EXCERPTED PASSAGE:
--- START ---

Processing

Cattle supply forces retrenchments at two JBS Qld plants

Jon Condon, 15/07/2016

 

Dinmore aerial

 

THE prolonged and deep shortage of slaughter cattle across eastern Australia has forced the nation’s largest processor to put permanent staff off and reduce killing capacity for the foreseeable future at two Queensland plants.

JBS Australia this morning told staff there will be a series of retrenchments at the company’s Dinmore (pictured above) and Beef City facilities, as the company is forced to take action to match its production capacity with available stock supply.

The move follows rumours of substantial retrenchment of staff at Inverell’s Bindaree Beef plant in northern NSW last week, although the move is so far unsubstantiated by the company. If they are true, it could effectively halve that plant’s throughput capacity to 3000 a week, Beef Central was told. More than 100 casual employees at Bindaree are known to have lost their jobs about three weeks ago. Bindaree has been described as conspicuously low-key in saleyards over the past week.

--- END ---

Using the article on JBS retrenchments in Queensland, answer these short questions.
(a) Which two JBS facilities will have retrenchments?
(b) In what town is the Bindaree Beef plant?
(c) About how long ago are more than 100 casual employees at Bindaree known to have lost their jobs?

DATASET RECORDS:
--- START ---

Computed values

- dissociative (e,2e) reaction of gas-phase SbO(OH) leading to neutral Sb(OH) and the O⁺ ion: B2GP-PLYP-D3(BJ)//ωB97X-D3(BJ) (remark: not checked against measurements) thermochemical reaction threshold ΔE(0 K) 18.50 eV
- capture of a free electron by vapor-phase SnF(OH)₃ with dissociation to SnF(OH)₂⁻ + OH: r2SCAN-D4//ωB97X-D3(BJ) (remark: not checked against measurements) thermochemical reaction threshold ΔE(0 K) 0.34 eV
- wz-Al₀.₆₇Sc₀.₃₃N with a cation-site In concentration of 2.08%, fully relaxed Al₃₁Sc₁₆InN₄₈ supercell, one special quasi-random structure: r2SCAN (remark: not checked against measurements) lattice constant a 3.272 Å, c-axis lattice constant 5.032 Å
- InGaZnO₄ in the amorphous phase, O atom (bonded to 1 Ga and 2 Zn; to 1 In, 1 Ga and 2 Zn without the defect; 2.96 Å from the defect) at an O vacancy holding one H (charge -1; as H on metal; the missing O was bonded to 1 Ga and 2 Zn; nearest metals Ga at 1.7 Å, Zn at 1.9 Å, Zn at 2.1 Å, Ga at 3.2 Å and Ga at 3.6 Å): r2SCAN (remark: such values missed their lab check; a learned potential made the glass; it may ionize in a larger cell; metals trap two of the electrons, and in HSE06 such forms are almost never as stable as charge +1) electric quadrupole coupling constant C_Q of the O-17 nucleus 3.86 MHz, ηQ 0.89
- a-Si₃N₄ with 4.3 NH₂/nm² and 4.3 NH/nm², reaction N-H* + HfCl4 → N-HfCl3* + HCl at a full inhibitor layer of methanesulfonic acid (bound by MeSO3H + NH2* → CH3SO3* + NH3; 3.4 per nm²), 10 Pa gas pressure, 1.16 nm² cell: transition-state theory on ωB97M-V//r2SCAN+rVV10 (remark: not checked against measurements; its edge-sharing tetrahedra may be unusually reactive; one patch of a glass that a learned potential made; the slab has a lower form; with estimated vibrations) lg(k/s⁻¹) for the reaction starting from the adsorbed state, 250 °C -8.0
- water-induced rupture of the Ge–Ge bond in the model SiGe cluster Ge(SiH₃)₂(OH)-GeH₃ in aqueous medium, in neat water with 3 additional explicit waters, associative route: LC-ωPBE-D3(BJ)/SMD//B3LYP-D4 (remark: this method missed its lab check) Gibbs free energy of the reactant complex relative to the separated reactants at 25 °C 13.7 kJ mol⁻¹, free-energy difference at 25 °C (first intermediate, an adduct, minus separated reactants) 140.4 kJ mol⁻¹, ΔG(separated reactants → TS2) for Ge–Ge bond cleavage at 25 °C 158.8 kJ mol⁻¹, Gibbs energy of the 2nd intermediate with respect to the infinitely separated reactants at 25 °C (bond ruptured, new group attached to the centre) 157.2 kJ mol⁻¹, Gibbs free energy of intermediate 3 (bond cleaved, new group on the central atom) relative to the separated reactants at 25 °C 146.6 kJ mol⁻¹, free energy of the product complex with respect to the isolated reactants at 25 °C 17.9 kJ mol⁻¹
- gas-phase reaction TaEt → Ta + Et: a collision-limit estimate on PBE0-D3(BJ) (remark: not checked against measurements; spin-orbit coupling is treated only roughly) common logarithm of an upper bound on the high-pressure-limit rate constant in s⁻¹ at 200 °C -5.8, common logarithm of an upper bound on the high-pressure-limit rate constant in s⁻¹ at 300 °C -2.1, common logarithm of an upper bound on the high-pressure-limit rate constant in s⁻¹ at 400 °C 0.6
- antipolar orthorhombic Pbca Hf₀.₅Zr₀.₅O₂ with an erbium cation fraction of 12.5% and a compensating oxygen-vacancy concentration of 3.12% of O sites, fully relaxed Hf₁₄Zr₁₄Er₄O₆₂ supercell, one special quasi-random structure: r2SCAN+rVV10 ECN(Er) 6.7, mean interatomic distance from Er to its bonded neighbors 2.275 Å, ECN(Hf) 6.6, mean interatomic distance from Hf to its bonded neighbors 2.124 Å, ECN(Zr) 6.6, mean interatomic distance from Zr to its bonded neighbors 2.142 Å
- gaseous Ge2H6, name: digermane: CCSD(T)//ωB97X-D3(BJ) (remark: not checked against measurements) AIE 9.35 eV
- Mo(CH2CHCH2)Cp(CO)2 adsorbed on Mo(110) precovered with 2.9 CH2CHCH2 per nm², surface cell area 1.75 nm²: RPBE//rev-vdW-DF2 (remark: the same calculation in rev-vdW-DF2 missed its lab check on clean surfaces; the layer rearranges into a higher form than its reference, and a lower one may exist; an adsorbed state may be short-lived; it may split as it lands; the search may have missed a lower arrangement of the layer) change in E_ads with respect to the pristine surface (positive = less strongly bound) 3.32 eV
- 180° domain wall on the (101̄0) plane in wurtzite InN, zigzag polarity-inversion boundary (IDB*), +4% strain along both axes perpendicular to the polar axis: r2SCAN (remark: not checked against measurements; one structure has almost no gap) domain wall energy 160.8 mJ/m², Peierls barrier of the domain wall per unit area 216.5 mJ/m²
- 0°-aligned MoSe₂ bilayer undergoing interlayer slip from AbA-BcB to AbA-CaC stacking, with +2% biaxial strain applied, stacking notation starts at the bottom, capitals mark anions: r2SCAN+rVV10 (remark: not checked against measurements) lattice constant (fixed at the monolayer value under this strain) 3.368 Å, change in the electrostatic potential offset (upper vacuum plateau minus lower) 109.6 mV, out-of-plane 2D switchable polarisation (magnitude of ΔPz/2) 0.485 pC/m, interlayer cohesive energy 20.85 meV/Å^2, potential energy barrier for sliding one layer over the other 16.60 meV per unit cell, interlayer slip barrier per unit interface area 1.689 meV/Å^2
- amorphous In-Ga-Zn oxide (In:Ga:Zn = 3:1:1), O atom (bonded to 2 In, 1 Ga and 1 Zn; 2.64 Å from the defect) at an O vacancy holding one H (charge -1; as H on metal; the missing O was bonded to 2 In and 1 Zn; nearest metals In at 1.6 Å, In at 2.1 Å, In at 2.2 Å, Zn at 2.6 Å and Zn at 3.1 Å): LAK on r2SCAN geometries (remark: such values missed their lab check; a learned potential made the glass; it may ionize in a larger cell; metals trap two of the electrons, and in HSE06 such forms are almost never as stable as charge +1) electric quadrupole coupling constant C_Q of the O-17 nucleus -0.60 MHz
- w-AlN, nitrogen vacancy adjacent to an interstitial hydrogen atom (V_N–Hᵢ), charge -1, spin 1/2, about C1 symmetry, nucleus: Al with 3 N at 1.90 to 1.94 Å, 3.07 Å from the atom with the most spin: HSE06 (remark: the isotropic part lacks core polarization) ²⁷Al principal hyperfine constant Aii (smallest in magnitude) 180 MHz, aluminum-27 A-tensor principal value ranked second by magnitude 184 MHz, largest-magnitude principal component of A(²⁷Al) 231 MHz
- oxygen vacancy with incorporated nitrogen near the interface between amorphous Al₂O₃ and the amorphous InGaZnO₄ beneath it, 0.2 Å deep in a-InGaZnO₄, measured from interface 1: HSE06 (remark: one site in one model; not checked against measurements) N binding energy at fixed charge state q = +1 (free-atom reference, positive = bound) 3.59 eV, N binding energy at fixed charge state q = 0 (free-atom reference, positive = bound) 3.69 eV
- amorphous InGaZnO_x (In/Ga/Zn molar ratio 1/3/2), O atom (bonded to 2 In and 1 Ga at 1.88 to 2.18 Å), quenched structure 3, no defects: r2SCAN (remark: such values missed their lab check; a learned potential made the glass) electric quadrupole coupling constant C_Q of the O-17 nucleus 4.68 MHz, ηQ 0.27
- reaction Ca(O₂CH)⁺(g) → Ca⁺(g) + O₂CH(g): ωB97M-V//ωB97X-D3(BJ) (remark: not checked against measurements) reaction energy for dissociation at 0 K 5.38 eV
- adlayer of Me-amd on Al-terminated RuAl(100), 1.61 nm² cell, Me-amd: N,N'-dimethylacetamidinate: rev-vdW-DF2 (remark: at best metastable in rev-vdW-DF2; a forced packing, past saturation) φ (coverage 5.0 nm⁻²) 3.18 eV, mean Bader partial charge summed over each adsorbate, at 5.0 adsorbates per square nanometer -0.92 e
- Σ65 (11 3 0)[001] symmetric tilt grain boundary in bcc W: PBEsol (remark: not checked against measurements) work of separation into two free surfaces 5.72 J/m^2
- Al₂O₃ glass, one Ar atom, at the bottleneck of one cell, in a ring of 5 Al and 5 O atoms, centered 1.9 Å from the nearest atom of the unperturbed glass, shortest contact Ar–Al 2.46 Å: transition-state theory on r2SCAN+rVV10 (remark: not checked against measurements; a learned potential made the glass; bonds of the glass change; uncertain by an order of magnitude or more; a real film may be far more permeable) base-10 logarithm of the gas permeability of that cell in mol/(m·s·Pa) at 25 °C in the dilute limit -97.4, base-10 logarithm of the gas permeability of that cell in mol/(m·s·Pa) at 200 °C in the dilute limit -66.7, base-10 logarithm of the gas permeability of that cell in mol/(m·s·Pa) at 400 °C in the dilute limit -51.2
- gas-phase dissociative ionization e⁻ + Ru(allyl)(CO)2 → Ru(allyl)(CO)⁺ + CO + 2 e⁻: ωB97M-V//ωB97X-D3(BJ) (remark: not checked against measurements) thermochemical reaction threshold ΔE(0 K) 8.87 eV
- HF adsorbed on bare InAs(110), coverage 0.64 per nm², intact: r2SCAN+rVV10 net QTAIM charge of the adsorbate -0.09 e, shift in the local vacuum level above the surface upon adsorption 0.05 eV
- amorphous InGaZnO_x (In/Ga/Zn molar ratio 10/1/1), O atom (bonded to 3 In and 1 Zn; 3.35 Å from the defect) at an O vacancy holding two H (charge 0; as two H on metals; the missing O was bonded to 3 In and 1 Zn; nearest metals In at 2.1 Å, In at 2.2 Å, Zn at 2.3 Å, In at 3.1 Å and In at 3.2 Å): LAK on r2SCAN geometries (remark: such values missed their lab check; a learned potential made the glass) electric quadrupole coupling constant C_Q of the O-17 nucleus 1.81 MHz
- gaseous ZrCl4(AsH3)⁺, doublet, cation of: (arsine)tetrachlorozirconium: ωB97X-D3(BJ) largest angle subtended at Zr by two Cl atoms 114 deg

--- END ---

SOLUTION TO THIS EXERCISE:
(a) Dinmore and Beef City
(b) Inverell
(c) About three weeks ago